• [Exercise]: According to the source text on the Isle of Wight's food, what is samphire known as locally? Please answer in a few words.

• [Source text]:
========================================

Might it be the sparkling weather? Or the unmatched literary heritage? The immaculate beaches, verdant downs and time-warp towns? No, I think the main reason I love the island so much is that it’s not a foodie destination: there are precious few gastropubs serving pork belly at £20 a plate; no luxurious temples to haute cuisine with smooth, irritating clientele; no listicles from London-based writers telling their London-based readers where to score ‘spanking fresh seafood’, the Isle of Wight, thankfully, has yet to be Rick Stein’d, and it’s all the better for it.

That’s not to say that the island doesn’t have great food – it produces wonderful food. Wild garlic grows along the bridleways of the downs (and you can even go to the Garlic Farm in Newchurch if that’s your sort of thing); Arreton Valley, with the highest levels of sunshine in the country, crops juicy cherry-red tomatoes and sleek asparagus; samphire, known as ‘sampher’ locally, can be foraged from the marshes or, if you’re feeling brave, from the bottom of cliffs at Freshwater. There are some proper commercial operations, too, with Adgestone Vineyard offering English sparkling wine (Champagne to you and me), and Goddards Brewery making prize-winning real ale from the pastoral idyll of Barnsley Farm in Knighton.

========================================

• [Given information]:
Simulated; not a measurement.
{"material": "amorphous SiO₂/largely crystalline HfO₂ with an oxide layer of 75% Sc and 25% Al", "family": "dipole layers between amorphous silica and largely crystalline hafnia", "design": {"dopant": "Sc", "codopant": "Al", "share": 25}, "added_cations_1e14_per_cm2": {"Al": 1.81, "Sc": 5.44}, "method": "Learned potentials made this structure. NEP89 quenched the two films, and PET-MAD relaxed them, and then, with every mass set to 25 u, melted the middle of the stack at 5000 K, held it at 3200 K for 4.5 ps, cooled it to 1400 K in 9 ps and then to 100 K, and relaxed it. r²SCAN at 500 eV (PAW, Γ point, dipole correction) then relaxed it for up to 12 steps, towards 0.12 eV/Å. Atoms tagged 0 stayed where the potentials put them, and those tagged 2 moved as one body. The undoped stacks' and crystalline oxides' values were calculated beforehand in the DFT code, with the same PAW files. A threshold shift is the vacuum step of a blank, which is the same stack with a layer of HfO₂, less this stack's.", "check_against_measurements": "This method missed its check: for six elements, differences between mean shifts were 0.32 V off, where 0.25 was allowed and predicting no change gives 0.44. That supports a large change's direction, and not its size. The other quantities are unchecked. Measured with Al alone, in other stacks: +40 mV for each 10¹⁴/cm² (Suarez-Segovia et al., IEEE Electron Device Letters), and +0.12 V for 0.56 nm of its oxide (Zheng et al., IEEE Transactions on Electron Devices, 2022). Measured with Sc alone, in other stacks: −0.05 V for a whole film of its oxide, with fixed charge taken out (Adachi et al., ECS Transactions 11(4), 157, 2007).", "limits": "There is no silicon channel, gate metal or fixed charge, and the layer was put at the interface by hand. The potentials have no explicit long-range electrostatics. PET-MAD's energies favour large dipoles more than r²SCAN's do, so it probably exaggerates differences between layers. The slab's free faces can set its gap. The melt's height is fixed by an assumed volume for each oxide, which the added thickness mostly repeats.", "note": "This is one small glass. Its step scatters from glass to glass by 0.6 to 1.2 V, depending on the layer, so only the mean of many is a prediction. A state's shares are as the DFT code divides it among the atoms, and another division would give other shares.", "zero_of_the_shifts": "The blank only adds HfO₂ to HfO₂, which should shift nothing, yet its vacuum step lies 0.26 ± 0.05 V from that of the stack with no layer, for an unknown cause. So the zero of these shifts is unsure by about that much, and those from the blank were mostly more negative than the measured ones. This layer's mean shift is negative from the blank and positive from the stack with no layer, so the calculation doesn't show which way it moves a threshold.", "threshold_shift_of_all_cells_V": {"mean": -0.063, "standard_error": 0.067, "cells": 127, "mean_from_the_stack_with_no_layer": 0.198}, "r2SCAN": {"vacuum_step_hafnia_less_silica_eV": -1.529, "slab_gap_eV": 3.942, "highest_filled_state_shares": {"O": 0.95, "Si": 0.0, "Hf": 0.05, "Sc": 0.01, "Al": 0.0}, "lowest_empty_state_shares": {"O": 0.25, "Si": 0.01, "Hf": 0.09, "Sc": 0.65, "Al": 0.0}, "threshold_shift_V": -0.146, "largest_force_left_eV_per_angstrom": 0.117, "dopants": {"Al": {"effective_coordination_number": 3.92, "oxygen_bond_angstrom": 1.745, "share_of_its_oxygens_on_Si": 0.75, "share_of_its_oxygens_on_Hf": 0.38}, "Sc": {"effective_coordination_number": 5.01, "oxygen_bond_angstrom": 2.096, "share_of_its_oxygens_on_Si": 0.25, "share_of_its_oxygens_on_Hf": 0.79}}, "Si_O_Si_bridges": 41, "oxygens_on_one_Si": 14, "O_O_bonds": 0}, "structure_from_the_learned_potentials": {"cell_angstrom": [10.5, 10.5, 29.0], "elements": "O O O Si O O O Si Si Si O O O O Si O O O O O O O O O O Si Si O O O Si Si O Si O O Si O O O Si Si Si O Si O O Si O O O O O O O O Si O Si O O Si Si O Si O Si Si O Si O O O Hf O O Hf O O Hf O O O Hf O O Hf Hf Hf O O Hf Hf O O O Hf Hf O O O O O O O Hf O Hf Hf Hf O O O O O O O Hf O O Hf O O Hf O Hf O O O Hf Hf O Hf O O O O O O O O Hf Hf O O O O O O Sc Sc Sc Sc Al O O O Al O O Sc Sc O O", "tags": "10011101101011011000001010011010111000100000101001110010001011000011011122122111111212222111221121222212211112121222111122112111111121211222212111111111111111111111", "positions_angstrom": [[8.804, 10.48, 12.392], [8.244, 7.063, 5.288], [1.873, 1.411, 7.107], [3.459, 5.528, 11.112], [4.751, 3.839, 18.072], [2.43, 6.435, 10.285], [1.326, 9.439, 7.376], [6.487, 6.425, 10.645], [10.007, 2.759, 9.745], [7.905, 9.722, 8.583], [6.97, 3.811, 12.582], [9.821, 8.393, 6.566], [5.036, 5.734, 10.903], [3.002, 5.813, 12.654], [4.308, 3.884, 6.496], [2.863, 1.138, 11.58], [5.532, 3.027, 10.515], [9.495, 9.501, 8.913], [7.973, 9.884, 5.372], [5.726, 4.216, 5.773], [7.394, 2.097, 5.64], [3.8, 10.243, 7.601], [1.659, 3.286, 12.912], [7.485, 3.846, 7.689], [7.272, 5.802, 9.381], [7.238, 3.66, 6.076], [0.405, 1.994, 6.856], [1.006, 2.693, 10.364], [4.412, 3.551, 12.996], [1.698, 5.361, 7.843], [6.117, 9.363, 10.927], [2.68, 9.256, 8.224], [3.204, 4.04, 10.486], [3.142, 10.068, 11.126], [9.134, 2.075, 10.953], [7.784, 0.582, 7.702], [1.443, 4.853, 6.312], [3.001, 4.612, 5.802], [5.814, 1.43, 12.669], [8.394, 4.509, 5.298], [8.338, 4.94, 8.547], [3.43, 1.327, 7.496], [1.965, 6.646, 8.782], [0.536, 7.417, 8.839], [7.907, 9.588, 13.354], [4.382, 4.26, 8.1], [9.394, 4.239, 9.559], [0.031, 8.687, 7.969], [7.431, 8.528, 7.544], [2.357, 9.745, 9.743], [4.72, 10.101, 10.818], [6.519, 9.283, 12.537], [0.649, 3.451, 6.219], [0.347, 5.81, 5.509], [7.201, 10.08, 9.978], [4.195, 2.248, 6.409], [9.213, 5.822, 5.824], [9.158, 5.789, 7.451], [5.679, 2.978, 12.174], [9.852, 1.128, 5.976], [5.938, 8.596, 15.446], [1.626, 2.146, 11.736], [8.248, 0.815, 6.148], [3.086, 7.684, 8.163], [8.273, 8.459, 6.129], [10.147, 2.132, 8.252], [5.5, 6.989, 15.493], [4.306, 3.333, 9.497], [3.798, 1.894, 8.969], [9.427, 1.453, 12.428], [2.794, 8.949, 12.216], [6.019, 7.915, 10.265], [9.147, 0.988, 21.436], [5.224, 9.824, 22.137], [5.995, 6.431, 16.958], [3.95, 2.682, 23.335], [5.423, 6.145, 21.825], [9.205, 2.278, 13.806], [9.516, 7.818, 21.04], [3.299, 4.542, 19.178], [2.72, 2.407, 19.356], [8.698, 8.354, 13.967], [5.01, 9.69, 20.012], [2.843, 7.708, 23.081], [2.225, 4.399, 15.131], [1.055, 4.358, 21.642], [5.317, 2.612, 21.794], [7.777, 0.945, 22.973], [0.385, 6.354, 21.624], [7.412, 6.459, 11.938], [4.906, 0.906, 18.17], [0.662, 9.488, 17.91], [2.603, 4.361, 22.944], [3.404, 9.662, 23.53], [8.914, 3.866, 21.143], [10.053, 9.92, 19.404], [10.484, 2.556, 21.902], [3.382, 0.497, 19.316], [6.022, 8.093, 22.626], [6.872, 5.932, 23.322], [3.809, 4.265, 21.299], [6.337, 4.33, 21.418], [6.533, 5.999, 14.64], [8.737, 9.466, 22.935], [1.148, 8.303, 22.172], [1.74, 5.805, 16.521], [0.527, 2.087, 15.659], [8.195, 5.324, 16.131], [8.632, 3.356, 19.195], [7.998, 7.567, 22.496], [8.058, 5.171, 18.399], [9.146, 2.615, 23.454], [7.478, 0.022, 14.664], [1.472, 2.691, 23.507], [1.573, 6.116, 23.386], [1.127, 0.699, 21.966], [0.047, 2.622, 19.765], [6.734, 6.689, 18.839], [9.652, 9.811, 16.406], [8.573, 7.328, 16.433], [10.234, 9.795, 21.373], [3.876, 7.735, 21.423], [3.152, 6.266, 17.861], [5.335, 0.483, 14.29], [6.16, 0.002, 23.712], [5.911, 2.502, 17.264], [2.3, 9.246, 19.206], [9.465, 2.308, 17.651], [1.067, 6.657, 14.571], [10.228, 7.969, 15.226], [0.977, 2.422, 17.969], [3.42, 0.153, 14.395], [7.909, 4.258, 22.82], [4.955, 6.169, 19.676], [6.44, 0.884, 21.408], [1.91, 6.246, 20.175], [8.906, 5.071, 14.212], [6.67, 2.697, 23.303], [9.302, 5.991, 22.832], [3.826, 0.886, 21.459], [4.028, 5.973, 23.344], [7.606, 9.181, 16.496], [2.702, 1.081, 23.105], [6.986, 2.295, 19.179], [1.698, 4.258, 17.891], [0.827, 7.668, 17.044], [3.929, 6.968, 15.089], [0.565, 1.107, 12.504], [1.839, 0.61, 17.618], [1.573, 0.63, 14.479], [2.588, 7.769, 13.762], [6.561, 0.155, 19.142], [3.241, 7.504, 19.499], [3.009, 4.286, 13.582], [7.164, 6.868, 20.787], [7.543, 3.358, 16.298], [7.311, 0.593, 17.17], [7.448, 5.32, 13.226], [1.119, 9.252, 14.57], [5.243, 1.92, 15.52], [8.792, 1.617, 15.892], [0.15, 3.866, 14.572], [10.231, 4.956, 16.312], [7.056, 8.691, 18.395]]}, "structure_after_r2SCAN": {"cell_angstrom": [10.5, 10.5, 29.0], "elements": "O O O Si O O O Si Si Si O O O O Si O O O O O O O O O O Si Si O O O Si Si O Si O O Si O O O Si Si Si O Si O O Si O O O O O O O O Si O Si O O Si Si O Si O Si Si O Si O O O Hf O O Hf O O Hf O O O Hf O O Hf Hf Hf O O Hf Hf O O O Hf Hf O O O O O O O Hf O Hf Hf Hf O O O O O O O Hf O O Hf O O Hf O Hf O O O Hf Hf O Hf O O O O O O O O Hf Hf O O O O O O Sc Sc Sc Sc Al O O O Al O O Sc Sc O O", "tags": "10011101101011011000001010011010111000100000101001110010001011000011011122122111111212222111221121222212211112121222111122112111111121211222212111111111111111111111", "positions_angstrom": [[8.84, 10.32, 12.284], [8.244, 7.063, 5.288], [1.873, 1.411, 7.107], [3.474, 5.471, 11.076], [4.833, 3.541, 17.966], [2.44, 6.392, 10.274], [1.326, 9.439, 7.376], [6.496, 6.381, 10.618], [10.004, 2.739, 9.739], [7.905, 9.722, 8.583], [7.101, 3.664, 12.457], [9.821, 8.393, 6.566], [5.047, 5.699, 10.885], [3.017, 5.685, 12.617], [4.308, 3.884, 6.496], [2.887, 1.037, 11.592], [5.584, 3.002, 10.448], [9.495, 9.501, 8.913], [7.973, 9.884, 5.372], [5.726, 4.216, 5.773], [7.394, 2.097, 5.64], [3.8, 10.243, 7.601], [1.729, 3.148, 12.872], [7.485, 3.846, 7.689], [7.248, 5.81, 9.32], [7.238, 3.66, 6.076], [0.405, 1.994, 6.856], [1.008, 2.658, 10.353], [4.522, 3.475, 12.947], [1.698, 5.361, 7.843], [6.12, 9.32, 10.89], [2.68, 9.256, 8.224], [3.226, 3.987, 10.469], [3.165, 9.978, 11.11], [9.145, 1.988, 10.91], [7.784, 0.582, 7.702], [1.443, 4.853, 6.312], [3.001, 4.612, 5.802], [5.869, 1.326, 12.558], [8.394, 4.509, 5.298], [8.338, 4.94, 8.547], [3.43, 1.327, 7.496], [1.965, 6.646, 8.782], [0.536, 7.417, 8.839], [7.977, 9.402, 13.259], [4.382, 4.26, 8.1], [9.376, 4.222, 9.575], [0.031, 8.687, 7.969], [7.431, 8.528, 7.544], [2.336, 9.72, 9.744], [4.727, 10.05, 10.756], [6.528, 9.187, 12.497], [0.649, 3.451, 6.219], [0.347, 5.81, 5.509], [7.201, 10.061, 9.975], [4.195, 2.248, 6.409], [9.213, 5.822, 5.824], [9.158, 5.789, 7.451], [5.762, 2.887, 12.096], [9.852, 1.128, 5.976], [6.064, 8.325, 15.324], [1.641, 2.039, 11.688], [8.248, 0.815, 6.148], [3.086, 7.684, 8.163], [8.273, 8.459, 6.129], [10.147, 2.132, 8.252], [5.6, 6.736, 15.363], [4.335, 3.317, 9.473], [3.798, 1.894, 8.969], [9.443, 1.3, 12.351], [2.887, 8.827, 12.18], [6.032, 7.871, 10.25], [9.161, 0.638, 21.299], [5.238, 9.475, 22.0], [6.077, 6.144, 16.821], [3.964, 2.332, 23.197], [5.437, 5.796, 21.687], [9.23, 2.071, 13.756], [9.529, 7.476, 20.9], [3.365, 4.235, 19.061], [2.789, 2.094, 19.221], [8.786, 8.148, 13.799], [5.03, 9.341, 19.857], [2.857, 7.358, 22.944], [2.312, 4.177, 15.079], [1.069, 4.008, 21.504], [5.331, 2.262, 21.657], [7.791, 0.596, 22.835], [0.4, 6.005, 21.487], [7.465, 6.353, 11.875], [4.969, 0.628, 18.077], [0.699, 9.213, 17.785], [2.617, 4.011, 22.807], [3.418, 9.313, 23.392], [8.93, 3.515, 21.001], [10.068, 9.596, 19.267], [10.499, 2.206, 21.764], [3.422, 0.173, 19.18], [6.036, 7.744, 22.489], [6.886, 5.583, 23.184], [3.823, 3.916, 21.162], [6.351, 3.981, 21.28], [6.624, 5.746, 14.518], [8.751, 9.117, 22.798], [1.163, 7.953, 22.034], [1.756, 5.542, 16.461], [0.636, 1.833, 15.539], [8.247, 5.063, 16.025], [8.706, 3.048, 19.034], [8.012, 7.217, 22.359], [8.124, 4.901, 18.287], [9.16, 2.265, 23.317], [7.563, -0.191, 14.579], [1.486, 2.341, 23.369], [1.587, 5.767, 23.248], [1.141, 0.35, 21.829], [0.111, 2.304, 19.637], [6.767, 6.38, 18.724], [9.712, 9.567, 16.267], [8.666, 7.069, 16.286], [10.248, 9.446, 21.236], [3.891, 7.386, 21.286], [3.214, 5.984, 17.732], [5.438, 0.298, 14.145], [6.175, -0.348, 23.575], [5.993, 2.205, 17.169], [2.311, 8.938, 19.093], [9.562, 1.952, 17.537], [1.149, 6.417, 14.491], [10.294, 7.727, 15.082], [1.062, 2.126, 17.847], [3.534, -0.04, 14.346], [7.923, 3.909, 22.682], [4.982, 5.831, 19.545], [6.454, 0.534, 21.27], [1.941, 5.918, 20.046], [9.017, 4.888, 14.106], [6.685, 2.348, 23.165], [9.316, 5.642, 22.695], [3.841, 0.536, 21.321], [4.042, 5.624, 23.206], [7.682, 8.907, 16.402], [2.716, 0.732, 22.968], [7.08, 1.979, 19.074], [1.751, 3.973, 17.796], [0.865, 7.411, 16.919], [4.038, 6.746, 14.953], [0.582, 0.975, 12.412], [1.911, 0.307, 17.484], [1.679, 0.4, 14.369], [2.663, 7.576, 13.697], [6.611, -0.165, 19.028], [3.265, 7.2, 19.365], [3.086, 4.15, 13.53], [7.188, 6.519, 20.656], [7.651, 3.087, 16.255], [7.362, 0.307, 17.078], [7.57, 5.166, 13.113], [1.208, 9.019, 14.465], [5.371, 1.716, 15.387], [8.872, 1.325, 15.79], [0.228, 3.632, 14.497], [10.276, 4.656, 16.238], [7.119, 8.382, 18.28]]}, "run_times": ["melt and quench of 2 cells with the learned potential PET-MAD, 64 runs (164 atoms): 2,057 to 5,938 s each on 4 vCPUs (AMD EPYC, Intel Xeon).", "r²SCAN relaxation, 128 runs (164 atoms): 103 to 852 s each on 16 vCPUs (AMD EPYC, Intel Xeon).", "HSE06 single point, 4 runs (164 atoms): 403 to 654 s each on 16 vCPUs (AMD EPYC)."]}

========================================

• [Expected answer]: ‘Sampher’